- **Problem description**
Return each line of the listing that contains the string "substituting".
________________________
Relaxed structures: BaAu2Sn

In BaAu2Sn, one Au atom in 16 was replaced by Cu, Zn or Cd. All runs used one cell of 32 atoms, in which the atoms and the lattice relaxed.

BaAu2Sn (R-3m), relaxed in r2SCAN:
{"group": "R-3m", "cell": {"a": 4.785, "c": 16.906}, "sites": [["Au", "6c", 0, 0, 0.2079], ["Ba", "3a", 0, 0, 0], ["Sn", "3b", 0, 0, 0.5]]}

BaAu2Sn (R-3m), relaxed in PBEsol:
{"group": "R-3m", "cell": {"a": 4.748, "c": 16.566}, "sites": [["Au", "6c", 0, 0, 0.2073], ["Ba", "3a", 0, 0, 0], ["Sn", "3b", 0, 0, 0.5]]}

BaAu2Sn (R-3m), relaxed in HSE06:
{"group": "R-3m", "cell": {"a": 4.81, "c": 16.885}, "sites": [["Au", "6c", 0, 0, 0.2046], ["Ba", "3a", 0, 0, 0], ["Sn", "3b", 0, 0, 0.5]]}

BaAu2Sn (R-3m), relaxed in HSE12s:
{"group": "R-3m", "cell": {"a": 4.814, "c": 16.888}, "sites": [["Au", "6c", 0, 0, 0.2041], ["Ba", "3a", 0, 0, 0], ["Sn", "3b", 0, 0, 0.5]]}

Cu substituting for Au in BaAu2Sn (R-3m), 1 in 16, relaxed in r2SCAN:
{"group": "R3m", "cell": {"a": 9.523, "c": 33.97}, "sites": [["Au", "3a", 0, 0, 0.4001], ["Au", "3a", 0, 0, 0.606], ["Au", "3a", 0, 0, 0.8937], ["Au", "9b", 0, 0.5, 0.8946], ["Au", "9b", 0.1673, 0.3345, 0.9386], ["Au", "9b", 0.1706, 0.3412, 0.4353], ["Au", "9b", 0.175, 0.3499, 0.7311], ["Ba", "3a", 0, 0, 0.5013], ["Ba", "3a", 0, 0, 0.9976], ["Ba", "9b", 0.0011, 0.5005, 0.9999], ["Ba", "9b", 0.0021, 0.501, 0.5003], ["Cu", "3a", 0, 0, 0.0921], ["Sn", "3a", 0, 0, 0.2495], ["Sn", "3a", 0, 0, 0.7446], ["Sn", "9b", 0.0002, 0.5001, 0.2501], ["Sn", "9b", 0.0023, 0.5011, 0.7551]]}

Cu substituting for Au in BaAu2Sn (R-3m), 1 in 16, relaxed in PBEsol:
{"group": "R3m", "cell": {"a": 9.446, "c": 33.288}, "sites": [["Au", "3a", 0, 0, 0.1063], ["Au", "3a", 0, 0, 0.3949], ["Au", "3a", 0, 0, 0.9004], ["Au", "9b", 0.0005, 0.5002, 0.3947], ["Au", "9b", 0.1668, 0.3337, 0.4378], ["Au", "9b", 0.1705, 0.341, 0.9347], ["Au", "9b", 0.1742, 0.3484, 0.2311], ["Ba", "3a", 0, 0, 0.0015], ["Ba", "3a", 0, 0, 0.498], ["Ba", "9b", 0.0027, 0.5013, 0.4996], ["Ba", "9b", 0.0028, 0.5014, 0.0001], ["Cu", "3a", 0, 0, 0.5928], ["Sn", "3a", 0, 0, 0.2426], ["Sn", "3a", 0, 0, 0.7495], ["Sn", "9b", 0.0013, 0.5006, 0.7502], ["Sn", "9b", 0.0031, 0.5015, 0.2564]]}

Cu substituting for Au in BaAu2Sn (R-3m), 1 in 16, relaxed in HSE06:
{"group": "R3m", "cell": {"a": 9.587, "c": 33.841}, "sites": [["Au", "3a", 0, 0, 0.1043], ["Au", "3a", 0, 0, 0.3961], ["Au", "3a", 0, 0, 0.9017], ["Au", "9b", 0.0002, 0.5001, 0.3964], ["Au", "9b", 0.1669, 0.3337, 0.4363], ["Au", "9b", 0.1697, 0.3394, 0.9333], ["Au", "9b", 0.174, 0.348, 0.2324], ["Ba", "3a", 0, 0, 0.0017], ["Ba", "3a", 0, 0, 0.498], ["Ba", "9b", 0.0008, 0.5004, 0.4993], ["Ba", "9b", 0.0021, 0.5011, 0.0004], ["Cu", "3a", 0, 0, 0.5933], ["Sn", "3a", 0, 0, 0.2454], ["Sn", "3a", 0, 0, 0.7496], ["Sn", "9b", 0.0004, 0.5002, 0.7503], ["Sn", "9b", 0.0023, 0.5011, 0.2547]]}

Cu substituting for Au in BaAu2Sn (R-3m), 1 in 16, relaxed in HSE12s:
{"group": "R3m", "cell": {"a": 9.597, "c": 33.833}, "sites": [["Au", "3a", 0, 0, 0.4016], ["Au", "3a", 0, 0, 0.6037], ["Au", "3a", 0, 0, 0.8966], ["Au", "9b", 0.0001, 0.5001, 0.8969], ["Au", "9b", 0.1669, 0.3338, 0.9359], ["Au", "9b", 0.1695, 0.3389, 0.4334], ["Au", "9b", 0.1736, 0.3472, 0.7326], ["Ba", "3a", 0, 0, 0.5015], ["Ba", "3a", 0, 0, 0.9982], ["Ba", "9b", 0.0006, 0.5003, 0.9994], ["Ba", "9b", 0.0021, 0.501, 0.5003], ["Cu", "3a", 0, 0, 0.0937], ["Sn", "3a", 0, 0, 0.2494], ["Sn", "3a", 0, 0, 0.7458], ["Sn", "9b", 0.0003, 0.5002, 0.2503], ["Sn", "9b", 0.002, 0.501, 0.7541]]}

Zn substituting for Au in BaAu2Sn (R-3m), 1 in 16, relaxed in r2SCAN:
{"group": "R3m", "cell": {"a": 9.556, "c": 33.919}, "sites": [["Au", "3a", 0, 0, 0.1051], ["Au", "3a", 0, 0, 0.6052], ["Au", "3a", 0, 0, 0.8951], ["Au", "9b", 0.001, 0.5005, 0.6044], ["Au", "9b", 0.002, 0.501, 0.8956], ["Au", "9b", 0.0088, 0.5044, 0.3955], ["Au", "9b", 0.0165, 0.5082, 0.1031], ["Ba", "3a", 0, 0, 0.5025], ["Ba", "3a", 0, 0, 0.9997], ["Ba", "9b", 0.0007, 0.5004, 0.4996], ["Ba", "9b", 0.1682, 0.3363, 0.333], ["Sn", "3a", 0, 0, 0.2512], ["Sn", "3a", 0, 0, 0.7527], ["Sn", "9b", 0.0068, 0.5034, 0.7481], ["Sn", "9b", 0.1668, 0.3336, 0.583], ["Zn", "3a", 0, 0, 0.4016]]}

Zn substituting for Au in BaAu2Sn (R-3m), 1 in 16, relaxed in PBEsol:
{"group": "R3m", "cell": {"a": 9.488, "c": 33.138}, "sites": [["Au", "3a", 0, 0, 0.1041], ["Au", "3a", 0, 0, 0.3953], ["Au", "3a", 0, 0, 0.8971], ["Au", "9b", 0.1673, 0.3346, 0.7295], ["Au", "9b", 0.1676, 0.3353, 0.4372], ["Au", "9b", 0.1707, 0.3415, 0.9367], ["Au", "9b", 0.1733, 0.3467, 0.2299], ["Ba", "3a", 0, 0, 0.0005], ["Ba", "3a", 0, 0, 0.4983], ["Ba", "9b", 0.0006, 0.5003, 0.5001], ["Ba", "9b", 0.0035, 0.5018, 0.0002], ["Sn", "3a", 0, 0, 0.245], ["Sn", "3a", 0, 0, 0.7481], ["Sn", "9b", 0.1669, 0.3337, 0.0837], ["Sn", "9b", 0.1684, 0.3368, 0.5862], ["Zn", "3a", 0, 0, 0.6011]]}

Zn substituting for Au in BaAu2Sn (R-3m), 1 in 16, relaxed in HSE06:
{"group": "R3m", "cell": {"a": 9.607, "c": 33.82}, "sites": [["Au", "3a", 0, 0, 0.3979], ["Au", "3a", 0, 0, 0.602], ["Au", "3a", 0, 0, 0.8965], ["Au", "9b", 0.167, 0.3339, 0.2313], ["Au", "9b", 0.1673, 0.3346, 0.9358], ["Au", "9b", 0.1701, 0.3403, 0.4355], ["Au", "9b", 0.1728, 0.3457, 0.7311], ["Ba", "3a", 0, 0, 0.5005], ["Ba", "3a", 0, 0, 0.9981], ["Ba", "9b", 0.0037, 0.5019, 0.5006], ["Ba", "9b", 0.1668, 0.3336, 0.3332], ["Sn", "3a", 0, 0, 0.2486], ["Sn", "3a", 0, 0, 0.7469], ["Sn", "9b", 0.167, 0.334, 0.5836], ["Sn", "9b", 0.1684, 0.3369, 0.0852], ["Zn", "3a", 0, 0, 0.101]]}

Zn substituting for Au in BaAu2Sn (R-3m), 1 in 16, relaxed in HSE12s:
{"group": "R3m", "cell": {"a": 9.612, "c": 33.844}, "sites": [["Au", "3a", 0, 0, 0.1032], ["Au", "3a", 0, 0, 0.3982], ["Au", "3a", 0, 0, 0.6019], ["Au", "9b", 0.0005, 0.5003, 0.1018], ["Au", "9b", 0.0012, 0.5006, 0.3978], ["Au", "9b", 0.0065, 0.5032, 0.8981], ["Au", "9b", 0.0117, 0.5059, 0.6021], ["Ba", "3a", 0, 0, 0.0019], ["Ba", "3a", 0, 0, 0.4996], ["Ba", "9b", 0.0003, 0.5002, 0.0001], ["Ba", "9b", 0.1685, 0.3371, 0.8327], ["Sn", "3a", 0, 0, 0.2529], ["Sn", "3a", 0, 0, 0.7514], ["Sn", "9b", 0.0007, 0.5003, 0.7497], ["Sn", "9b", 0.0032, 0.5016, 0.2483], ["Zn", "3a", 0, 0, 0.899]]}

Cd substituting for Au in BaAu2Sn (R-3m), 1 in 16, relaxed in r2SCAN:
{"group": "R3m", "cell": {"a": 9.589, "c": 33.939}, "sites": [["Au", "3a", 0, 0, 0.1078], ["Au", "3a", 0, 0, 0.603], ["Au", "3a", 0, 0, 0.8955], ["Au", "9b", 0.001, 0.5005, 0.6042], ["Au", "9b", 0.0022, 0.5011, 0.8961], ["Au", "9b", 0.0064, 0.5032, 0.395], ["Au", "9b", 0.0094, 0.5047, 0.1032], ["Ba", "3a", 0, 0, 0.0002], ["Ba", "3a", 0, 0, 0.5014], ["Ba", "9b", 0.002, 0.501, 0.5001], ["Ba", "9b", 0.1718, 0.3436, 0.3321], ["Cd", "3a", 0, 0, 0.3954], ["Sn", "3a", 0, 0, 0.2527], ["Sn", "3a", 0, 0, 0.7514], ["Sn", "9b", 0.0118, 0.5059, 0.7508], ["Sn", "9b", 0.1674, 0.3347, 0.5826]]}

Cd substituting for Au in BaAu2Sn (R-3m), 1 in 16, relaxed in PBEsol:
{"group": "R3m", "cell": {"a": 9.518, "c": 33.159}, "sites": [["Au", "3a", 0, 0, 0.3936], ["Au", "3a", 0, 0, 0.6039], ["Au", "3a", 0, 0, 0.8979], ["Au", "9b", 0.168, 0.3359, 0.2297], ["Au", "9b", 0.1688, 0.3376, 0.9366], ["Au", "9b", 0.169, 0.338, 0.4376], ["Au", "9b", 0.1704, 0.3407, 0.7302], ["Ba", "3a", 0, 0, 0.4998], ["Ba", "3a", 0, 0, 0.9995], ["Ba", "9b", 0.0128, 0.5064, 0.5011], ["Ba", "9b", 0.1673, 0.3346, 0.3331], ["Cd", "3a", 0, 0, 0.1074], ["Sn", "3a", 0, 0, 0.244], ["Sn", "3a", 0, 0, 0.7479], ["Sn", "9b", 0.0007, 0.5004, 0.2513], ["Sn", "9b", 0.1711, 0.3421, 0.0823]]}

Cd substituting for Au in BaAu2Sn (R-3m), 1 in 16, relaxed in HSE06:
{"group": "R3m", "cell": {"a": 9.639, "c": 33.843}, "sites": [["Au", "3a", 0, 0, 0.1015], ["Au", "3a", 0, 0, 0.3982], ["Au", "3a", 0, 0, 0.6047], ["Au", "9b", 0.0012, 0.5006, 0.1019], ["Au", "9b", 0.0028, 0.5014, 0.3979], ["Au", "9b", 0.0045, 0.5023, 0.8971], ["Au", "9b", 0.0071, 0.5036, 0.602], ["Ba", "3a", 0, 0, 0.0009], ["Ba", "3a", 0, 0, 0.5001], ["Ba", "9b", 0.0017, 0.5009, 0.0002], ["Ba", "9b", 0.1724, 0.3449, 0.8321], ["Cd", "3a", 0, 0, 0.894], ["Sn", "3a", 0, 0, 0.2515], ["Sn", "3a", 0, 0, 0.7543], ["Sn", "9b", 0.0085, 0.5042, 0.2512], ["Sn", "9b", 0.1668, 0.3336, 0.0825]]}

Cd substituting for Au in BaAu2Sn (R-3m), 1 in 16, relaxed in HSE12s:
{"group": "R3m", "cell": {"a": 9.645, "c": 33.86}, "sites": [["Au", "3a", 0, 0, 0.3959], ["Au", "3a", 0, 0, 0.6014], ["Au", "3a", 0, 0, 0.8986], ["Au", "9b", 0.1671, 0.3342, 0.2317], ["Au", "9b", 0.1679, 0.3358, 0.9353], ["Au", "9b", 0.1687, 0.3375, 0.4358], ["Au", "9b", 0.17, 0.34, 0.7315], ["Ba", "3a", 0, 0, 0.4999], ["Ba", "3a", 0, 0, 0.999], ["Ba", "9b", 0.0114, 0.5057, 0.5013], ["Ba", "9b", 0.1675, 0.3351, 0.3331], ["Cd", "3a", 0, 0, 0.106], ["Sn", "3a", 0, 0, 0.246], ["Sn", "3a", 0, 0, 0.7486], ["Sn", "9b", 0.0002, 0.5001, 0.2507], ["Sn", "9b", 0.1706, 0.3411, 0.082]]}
________________________
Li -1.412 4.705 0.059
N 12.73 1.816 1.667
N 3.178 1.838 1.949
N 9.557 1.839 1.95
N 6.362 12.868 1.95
________________________
- **Finished task**
Cu substituting for Au in BaAu2Sn (R-3m), 1 in 16, relaxed in r2SCAN:
Cu substituting for Au in BaAu2Sn (R-3m), 1 in 16, relaxed in PBEsol:
Cu substituting for Au in BaAu2Sn (R-3m), 1 in 16, relaxed in HSE06:
Cu substituting for Au in BaAu2Sn (R-3m), 1 in 16, relaxed in HSE12s:
Zn substituting for Au in BaAu2Sn (R-3m), 1 in 16, relaxed in r2SCAN:
Zn substituting for Au in BaAu2Sn (R-3m), 1 in 16, relaxed in PBEsol:
Zn substituting for Au in BaAu2Sn (R-3m), 1 in 16, relaxed in HSE06:
Zn substituting for Au in BaAu2Sn (R-3m), 1 in 16, relaxed in HSE12s:
Cd substituting for Au in BaAu2Sn (R-3m), 1 in 16, relaxed in r2SCAN:
Cd substituting for Au in BaAu2Sn (R-3m), 1 in 16, relaxed in PBEsol:
Cd substituting for Au in BaAu2Sn (R-3m), 1 in 16, relaxed in HSE06:
Cd substituting for Au in BaAu2Sn (R-3m), 1 in 16, relaxed in HSE12s:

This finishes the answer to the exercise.